**TASK BRIEF:**
According to the text on Trim and its cathedrals, whom does the tower clock at Saint Patrick's commemorate?

Trim Castle ... said to be the largest Norman castle in Western Europe (Photograph: Patrick Comerford, 2012)

Trim Castle, or King John’s Castle, was built by Hugh de Lacey in the late 12th century and is said to be the largest Norman castle in Western Europe.

Saint Patrick’s Cathedral on Loman Street, on the north side of Trim (Photograph: Patrick Comerford, 2012)

Saint Patrick’s Cathedral on Loman Street, on the north side of Trim, is the Church of Ireland cathedral for the Diocese of Meath. It claims to be the oldest Anglican church in Ireland – although this claim is disputed by a church in Armagh which says its 20 years older than the cathedral in Trim.

The tower is part of the remains of the mediaeval parish church of Trim, and further ruins of this earlier church lie behind the cathedral. Although the Diocese of Meath was without a cathedral after the dissolution of the monasteries in the 16th century, The Bishops of Meath have been enthroned in Saint Patrick’s since 1536. However, Saint Patrick’s did not become a cathedral until Saint Patrick’s Day 1955, and the deans continue to called Dean of Clonmacnoise.

The tower clock at Saint Patrick’s commemorates Dean Richard Butler, the historian of Trim, who is buried on the south side of the cathedral. On this occasion, we did not get inside the cathedral to see the West Window which has the first-ever stained glass designed by the Pre-Raphaelite artist Edward Burne Jones.

On the way out of Trim we stopped at the Echo Gate to shout across at the vast Cathedral of Newtown Trim, which was part of an Augustinian Priory founded in 1202 by Simon De Rochfort, Bishop of Meath. This was once the largest abbey of its kind in Ireland. Bishop Simon successfully petitioned the Pope to move the cathedral of the Diocese of Meath from Clonard to Newtown Trim, claiming it would be better protected by nearby Trim Castle.

Looking from the Echo Gate across to ruins of the Cathedral of Saint Peter and Saint Paul (Photograph: Patrick Comerford, 2012)

The cathedral was dedicated to Saint Peter and Saint Paul and with the adjacent Priory or Hospice of Saint John the Baptist this was one of the most important ecclesiastical sites in Ireland until the dissolution of monasteries in the 1530s, and the main parts of the mediaeval cathedral still stand. From then, until Saint Patrick’s Day in 1955, the Diocese of Meath was without a cathedral.

We had one last shout across the Echo Gate before leaving Trim and driving along the banks of the Boyne to Navan and then joining the motorway back to Dublin.

**DATA EXCERPTS:**

Relaxed surfaces of SnTeO4F2 (Pbcn)

Miller indices refer to the conventional cell with roughly a = 4.7 Å, b = 18.4 Å, c = 4.7 Å. A slab's termination, or an adsorbate's site, needn't be the most stable one. Unless it was free, the lattice is the bulk crystal's, which may come from another functional.

A (010) slab (8 F, 16 O, 4 Sn and 4 Te atoms), relaxed in r2SCAN+rVV10:
32
Lattice="4.7612 0 0 0 4.6942 0 0 0 30.1849" pbc="T T F"
F 2.671 1.382 7.104
F 4.471 3.312 7.104
O 0.179 1.079 8.375
Te 3.571 2.347 8.389
O 2.202 3.615 8.375
Sn 1.19 0 9.69
O 2.705 1.415 9.897
O 4.437 3.28 9.897
O 0.332 0.941 11.409
O 2.048 3.753 11.409
Sn 3.571 2.347 11.617
Te 1.19 0 12.916
O 2.578 1.247 12.931
O 4.564 3.447 12.931
F 0.308 0.998 14.189
F 2.073 3.696 14.189
F 2.688 0.998 15.996
F 4.454 3.696 15.996
Te 3.571 0 17.269
O 0.197 1.247 17.254
O 2.183 3.447 17.254
Sn 1.19 2.347 18.568
O 2.713 0.941 18.776
O 4.429 3.753 18.776
O 0.324 1.415 20.288
O 2.056 3.28 20.288
Sn 3.571 0 20.495
O 2.559 1.079 21.81
Te 1.19 2.347 21.796
O 4.583 3.615 21.81
F 0.291 1.382 23.081
F 2.09 3.312 23.081

A (010) slab (16 F, 32 O, 8 Sn and 8 Te atoms), relaxed in r2SCAN+rVV10 with the first 36 atoms held:
64
Lattice="4.7612 0 0 0 4.6942 0 0 0 47.8902" pbc="T T F"
F 0.313 1 14.192
F 2.068 3.695 14.192
F 2.693 1 15.993
F 4.448 3.695 15.993
O 0.201 1.24 17.241
O 2.179 3.455 17.241
Te 3.571 0 17.262
Sn 1.19 2.347 18.551
O 2.721 0.946 18.763
O 4.421 3.748 18.763
O 0.34 1.401 20.274
O 2.041 3.293 20.274
Sn 3.571 0 20.487
O 2.582 1.108 21.797
Te 1.19 2.347 21.776
O 4.56 3.587 21.797
F 0.313 1.347 23.045
F 2.068 3.347 23.045
F 2.693 1.347 24.845
F 4.448 3.347 24.845
O 0.201 1.108 26.093
Te 3.571 2.347 26.114
O 2.179 3.587 26.093
Sn 1.19 0 27.403
O 2.721 1.401 27.616
O 4.421 3.293 27.616
O 0.34 0.946 29.127
O 2.041 3.748 29.127
Sn 3.571 2.347 29.34
Te 1.19 0 30.628
O 2.582 1.24 30.65
O 4.56 3.455 30.65
F 0.313 1 31.898
F 2.068 3.695 31.898
F 2.693 1 33.698
F 4.448 3.695 33.698
F 2.671 1.383 7.107
F 4.47 3.311 7.107
O 0.178 1.079 8.378
Te 3.571 2.347 8.393
O 2.203 3.615 8.378
Sn 1.19 0 9.693
O 2.704 1.414 9.9
O 4.437 3.28 9.9
O 0.332 0.942 11.411
O 2.048 3.752 11.411
Sn 3.571 2.347 11.62
Te 1.19 0 12.918
O 2.579 1.245 12.933
O 4.562 3.449 12.933
Te 3.571 0 34.973
O 0.199 1.245 34.957
O 2.182 3.449 34.957
Sn 1.19 2.347 36.27
O 2.713 0.942 36.479
O 4.429 3.752 36.479
O 0.324 1.414 37.99
O 2.057 3.28 37.99
Sn 3.571 0 38.197
O 2.559 1.079 39.512
Te 1.19 2.347 39.497
O 4.583 3.615 39.512
F 0.291 1.383 40.783
F 2.09 3.311 40.783

Relaxed surfaces of KLa3Sc2Ru4As4O5 (P4/mmm)

Miller indices refer to the conventional cell with roughly a = 4.1 Å, c = 18.8 Å. A slab's termination, or an adsorbate's site, needn't be the most stable one. Unless it was free, the lattice is the bulk crystal's, which may come from another functional.

A (001) slab (8 As, 2 K, 6 La, 10 O, 8 Ru and 4 Sc atoms), relaxed in r2SCAN:
38
Lattice="4.1289 0 0 0 8.2578 0 0 0 34.5486" pbc="T T F"
La 0 0 8.396
As 2.064 2.121 9.312
As 2.064 6.137 9.312
Ru 2.064 0 10.583
Ru 0 2.068 10.616
Ru 2.064 4.129 10.635
Ru 0 6.19 10.616
As 0 0 11.906
As 0 4.129 11.896
La 2.064 2.045 13.446
La 2.064 6.213 13.446
O 0 2.061 14.831
O 2.064 4.129 14.811
O 0 6.197 14.831
O 2.064 0 14.857
Sc 0 0 15.331
Sc 0 4.129 15.306
O 0 0 17.288
K 2.064 2.064 17.274
O 0 4.129 17.261
K 2.064 6.193 17.274
Sc 0 0 19.243
Sc 0 4.129 19.217
O 2.064 0 19.737
O 0 2.068 19.718
O 2.064 4.129 19.692
O 0 6.19 19.718
La 2.064 2.084 21.103
La 2.064 6.174 21.103
As 0 4.129 22.643
As 0 0 22.653
Ru 2.064 0 23.913
Ru 0 2.061 23.932
Ru 0 6.197 23.932
Ru 2.064 4.129 23.966
As 2.064 2.008 25.236
As 2.064 6.25 25.236
La 0 4.129 26.153

A (001) slab (4 As, 1 K, 3 La, 5 O, 4 Ru and 2 Sc atoms), relaxed in r2SCAN with the first 9 atoms held:
19
Lattice="4.1289 0 0 0 4.1289 0 0 0 32.9795" pbc="T T F"
La 2.064 2.064 13.448
O 2.064 0 14.834
O 0 2.064 14.834
Sc 0 0 15.318
O 0 0 17.274
K 2.064 2.064 17.274
Sc 0 0 19.23
O 2.064 0 19.715
O 0 2.064 19.715
La 0 0 8.222
As 2.064 2.064 9.272
Ru 2.064 0 10.557
Ru 0 2.064 10.557
As 0 0 11.901
La 2.064 2.064 21.106
As 0 0 22.62
Ru 2.064 0 23.9
Ru 0 2.064 23.9
As 2.064 2.064 25.142

Relaxed crystal structures

Pt3In3Ge4 (Im-3m), relaxed in r2SCAN:
{"group": "Im-3m", "cell": {"a": 9.127}, "sites": [["Pt", "12e", 0.3186, 0, 0], ["In", "12d", 0.25, 0, 0.5], ["Ge", "16f", 0.1678, 0.1678, 0.1678]]}

Pt12In12Ge16H (P4/mmm), no spin, relaxed in r2SCAN:
{"group": "P4/mmm", "cell": {"a": 9.172, "c": 9.145}, "sites": [["Pt", "2g", 0, 0, 0.311], ["Pt", "4l", 0.3201, 0, 0], ["Pt", "2h", 0.5, 0.5, 0.1774], ["Pt", "4o", 0.1869, 0.5, 0.5], ["In", "4m", 0.2581, 0, 0.5], ["In", "4n", 0.2491, 0.5, 0], ["In", "4i", 0, 0.5, 0.2503], ["Ge", "8r", 0.1698, 0.1698, 0.1653], ["Ge", "8r", 0.3332, 0.3332, 0.3302], ["H", "1b", 0, 0, 0.5]]}

Pt3InSn5 (Imm2), relaxed in r2SCAN:
{"group": "Imm2", "cell": {"a": 4.553, "b": 13.698, "c": 6.461}, "sites": [["Pt", "2a", 0, 0, 0], ["Pt", "4d", 0, 0.3316, -0.01], ["In", "2b", 0, 0.5, 0.2444], ["Sn", "4d", 0, 0.1679, 0.2423], ["Sn", "2b", 0, 0.5, 0.7468], ["Sn", "4d", 0, 0.1627, 0.7419]]}

Hf4Pt4InSb3 (P-43m), relaxed in r2SCAN:
{"group": "P-43m", "cell": {"a": 6.367}, "sites": [["Hf", "1b", 0.5, 0.5, 0.5], ["Hf", "3d", 0.5, 0, 0], ["Pt", "4e", 0.2501, 0.2501, 0.2501], ["In", "1a", 0, 0, 0], ["Sb", "3c", 0, 0.5, 0.5]]}

Hf8Pt8In4Sb4H (P2), no spin, relaxed in r2SCAN:
{"group": "P2", "cell": {"a": 6.334, "b": 6.369, "c": 12.735, "beta": 90.59}, "sites": [["Hf", "2e", 0.2298, 0, 0.1132], ["Hf", "2e", 0.2476, 0.4931, 0.3802], ["Hf", "2e", 0.2519, 0.4875, 0.8707], ["Hf", "2e", 0.2527, 0.9927, 0.6288], ["Pt", "1a", 0, 0.7156, 0], ["Pt", "1b", 0, 0.7479, 0.5], ["Pt", "1c", 0.5, 0.2456, 0], ["Pt", "1d", 0.5, 0.2376, 0.5], ["Pt", "2e", 0.0013, 0.2416, 0.7476], ["Pt", "2e", 0.489, 0.7407, 0.2499], ["In", "2e", 0.2524, 0.4932, 0.6248], ["In", "2e", 0.2579, 0.9852, 0.8726], ["Sb", "2e", 0.2486, 0.9915, 0.374], ["Sb", "2e", 0.25, 0.4881, 0.1272], ["H", "1a", 0, 0.1202, 0]]}

Pt3InGa5 (Imm2), relaxed in r2SCAN:
{"group": "Imm2", "cell": {"a": 4.239, "b": 12.663, "c": 6.102}, "sites": [["Pt", "2a", 0, 0, 0.015], ["Pt", "4d", 0, 0.3263, -0.0193], ["In", "2b", 0, 0.5, 0.2417], ["Ga", "4d", 0, 0.1684, 0.2433], ["Ga", "2b", 0, 0.5, 0.7493], ["Ga", "4d", 0, 0.1663, 0.7333]]}

Pt3InGe5 (Imm2), relaxed in r2SCAN:
{"group": "Imm2", "cell": {"a": 4.277, "b": 12.908, "c": 6.094}, "sites": [["Pt", "2a", 0, 0, 0.015], ["Pt", "4d", 0, 0.3273, -0.0235], ["In", "2b", 0, 0.5, 0.2398], ["Ge", "4d", 0, 0.1692, 0.2361], ["Ge", "2b", 0, 0.5, 0.7488], ["Ge", "4d", 0, 0.1639, 0.7325]]}

Pt4InSn3 (P63/mmc), relaxed in r2SCAN:
{"group": "P6_3/mmc", "cell": {"a": 8.257, "c": 5.496}, "sites": [["Pt", "2a", 0, 0, 0], ["Pt", "6g", 0.5, 0, 0], ["In", "2d", "1/3", "2/3", 0.75], ["Sn", "6h", 0.1673, 0.3346, 0.25]]}

Pt3In3Sn4 (Im-3m), relaxed in r2SCAN:
{"group": "Im-3m", "cell": {"a": 9.559}, "sites": [["Pt", "12e", 0.335, 0, 0], ["In", "12d", 0.25, 0, 0.5], ["Sn", "16f", 0.1654, 0.1654, 0.1654]]}

Pt3InSn5 (Imm2), relaxed in BEEF-vdW:
{"group": "Imm2", "cell": {"a": 4.657, "b": 13.987, "c": 6.585}, "sites": [["Pt", "2a", 0, 0, 0], ["Pt", "4d", 0, 0.3317, -0.0095], ["In", "2b", 0, 0.5, 0.2448], ["Sn", "4d", 0, 0.1678, 0.2429], ["Sn", "2b", 0, 0.5, 0.7472], ["Sn", "4d", 0, 0.1631, 0.742]]}

Pt3InSn5 (C2/c), relaxed in r2SCAN:
{"group": "C2/c", "cell": {"a": 14.45, "b": 6.458, "c": 9.112, "beta": 108.51}, "sites": [["Pt", "4a", 0, 0, 0], ["Pt", "8f", 0.1685, 0.4937, 0.8346], ["In", "4e", 0, 0.2554, 0.25], ["Sn", "4e", 0, 0.7525, 0.25], ["Sn", "8f", 0.1652, 0.2521, 0.0861], ["Sn", "8f", 0.1654, 0.7516, 0.0797]]}

Pt3InSn5 (C2/m), relaxed in r2SCAN:
{"group": "C2/m", "cell": {"a": 9.153, "b": 9.129, "c": 9.401, "beta": 90.24}, "sites": [["Pt", "8j", 0.2497, 0.254, 0.1581], ["Pt", "2c", 0, 0, 0.5], ["Pt", "2d", 0, 0.5, 0.5], ["In", "4i", 0.251, 0, 0.3268], ["Sn", "4i", 0.7496, 0, 0.332], ["Sn", "8j", 0, 0.2496, 0.328], ["Sn", "4i", 0.1576, 0, 0.0034], ["Sn", "4g", 0, 0.3426, 0]]}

**ANSWER BOX:**
Dean Richard Butler, the historian of Trim.